We also add knitr to help with rendering the output in the Dockerfile (httr is already a dependency for googleAnalyticsR):

FROM rstudio/plumber
RUN install2.r --error \
    -r 'http://cran.rstudio.com' \
    googleAnalyticsR readr knitr
    
COPY ["./", "./"]
ENTRYPOINT ["Rscript", "server.R"]

After making the changes to the Dockerfile and api.R, we commit the changes to redeploy via the Build Trigger

Testing the App and Scheduling

After deployment it should now be able to respond to the GA endpoint:

library(httr)
ga_id <- 1234557
my_app <- "https://slackbot-xxxx-ew.a.run.ap"
res <- GET(paste0(my_app, "/last-30-days?ga_id=",ga_id))
content(res)

Check the logs for Cloud Build and Cloud Run to see if its all working.

The first time I tried it the memory was too low for the app, which is why above it specifies “1Gi” for the Cloud Run size.

But if all goes well then you should be able to see the CSV file come back. (yay!)

[]

The URL endpoint /trigger-slack?ga_id=12345 should send the same data you see at /last-30-days?ga_id=12345 but send that data to Slack:

library(httr)
ga_id <- 1234557
my_app <- "https://slackbot-xxxx-ew.a.run.ap"
res <- GET(paste0(my_app, "/trigger-slack?ga_id=",ga_id))
content(res)

Scheduling

Now we can schedule the URL via Cloud Scheduler.

ga_id <- 1233456
my_app <- "https://slackbot-xxxxxxx-ew.a.run.app"
my_endpoint <- paste0(my_app,"/trigger-slack?ga_id=",ga_id)
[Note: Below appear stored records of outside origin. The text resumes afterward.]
Calculated properties

1. α-quartz SiO2 (space group P3221), Sn on Si's site next to interstitial O, charge +2, spin 1, about C1 symmetry, nucleus: O with 1 O at 1.22 Å, part of the defect and with the most spin: PBEsol on HSE06 geometries ¹⁷O Fermi contact term -13.3 MHz, anisotropic part b of the ¹⁷O hyperfine interaction (A∥ = a_iso + 2b) 49.8 MHz, ¹⁷O NQCC -8.98 MHz, spin-up minus spin-down electron count in the atom's Voronoi cell 1.085 electrons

First-principles data

Crystal, System, Theory, "Change in activation energy on including ZPE, with the adsorbed state as the initial state [eV]", ΔE_ZPE of the TS with respect to the separated reactants [eV], Zero-point energy correction to the adsorption energy before reaction [eV]
α-cristobalite SiO2(101) with 4.9 Q3 silanols (single Si-OH) per nm², "reaction O-AlMe2* + NH3 → O-AlMe(NH2)* + CH4 (co-reactant's ligand exchange; following O-H* + AlMe3 → O-AlMe2* + CH4; the grafted Al is bonded to one O and one OH of the surface), 1.63 nm² cell", r²SCAN+rVV10, -0.08, 0.01, 0.09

Simulation summary

## Fe2CoNi in Fm-3m, no. 225
r2SCAN results
largest atomic magnetic moment: 3.12 Bohr magnetons
μ_0M_s: 2.23 T
magnitude of the spin polarization at the Fermi level: 79 %
magnetic energy difference ΔE = E_other − EFM (lowest-energy other order): 166 meV per magnetic atom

First-principles data

We ran rSCAN on a neutral tin vacancy in ordered PbSnS0.5Se1.5 (space group R-3m) (32-atom cell, from the pure elements) (remark: doubtful: it includes the strain energy of another functional's geometry) and found that its formation energy E_f is 0.9 eV.

When Cu10Hg4AlGa (space group Cmmm) is calculated with WC (remark: doubtful: it includes the strain energy of another functional's geometry), the ΔE_mix vs. I4/mmm Cu5Hg2Al and I4/mmm Cu5Hg2Ga is 0.430 meV atom⁻¹.

When LuAlH5F (space group I4mm) is calculated with r²SCAN+D4 (remark: doubtful: it includes the strain energy of another functional's geometry), the ΔE_mix vs. Fm-3m LuAlF6 and Fm-3m LuAlH6 is 6.114 meV atom⁻¹.

We ran WC on the WRuNi2(1 0 0) surface (space group I4/mmm) (7.3 Å film) (remark: doubtful: it includes the strain energy of another functional's geometry) and found that its surface energy per unit area is 3.2 J m⁻².

We ran GGA-PBEsol on the B4CO4(1 1 0) surface (space group I-4) (16.1 Å film) and found that its surface energy per unit area is 1.3 J m⁻².

When PdNiGeSi (space group Pmc21) is calculated with PET-OMat-S (machine-learned potential), the lowest zone-center optical phonon frequency (negative if imaginary) is 96.52 cm-1.

When the TiAlNb2C4(0 1 0) surface (space group C2/m) (6.2 Å film) is calculated with r²SCAN, the average nearest-neighbor distance ⟨d_NN⟩ is 2.027 Å, the separation of the film's two opposite outermost atomic planes is 4.712 Å and the shortest interatomic distance is 1.995 Å.

We ran r²SCAN on a neutral vanadium vacancy (site 2 of 3) in V3W3N4 (space group P4mm) (40-atom cell) and found that its electronic DOS in a window of about ±0.4 eV centered on the Fermi energy is 0.465 states/eV per atom.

http_target <- HttpTarget(
  uri = my_endpoint,
  httpMethod = "GET"
) 

# every Friday at 0830
cr_schedule("slackbot-schedule", 
            schedule = "30 8 * * 5",
            httpTarget = http_target,
            overwrite = TRUE)

Where to go from here

Once the app is deployed you can spend most of your time developing the R code, which upon each commit will recreate the API.

You could try adding other endpoints for different GA functions, or making the API/webhook compatible with other services other than Slack.

You may also want to make the Cloud Run API private, and should if its controlling private of expensive operations, so then look at cr_jwt_create() or cr_run_schedule_http() as your private API options.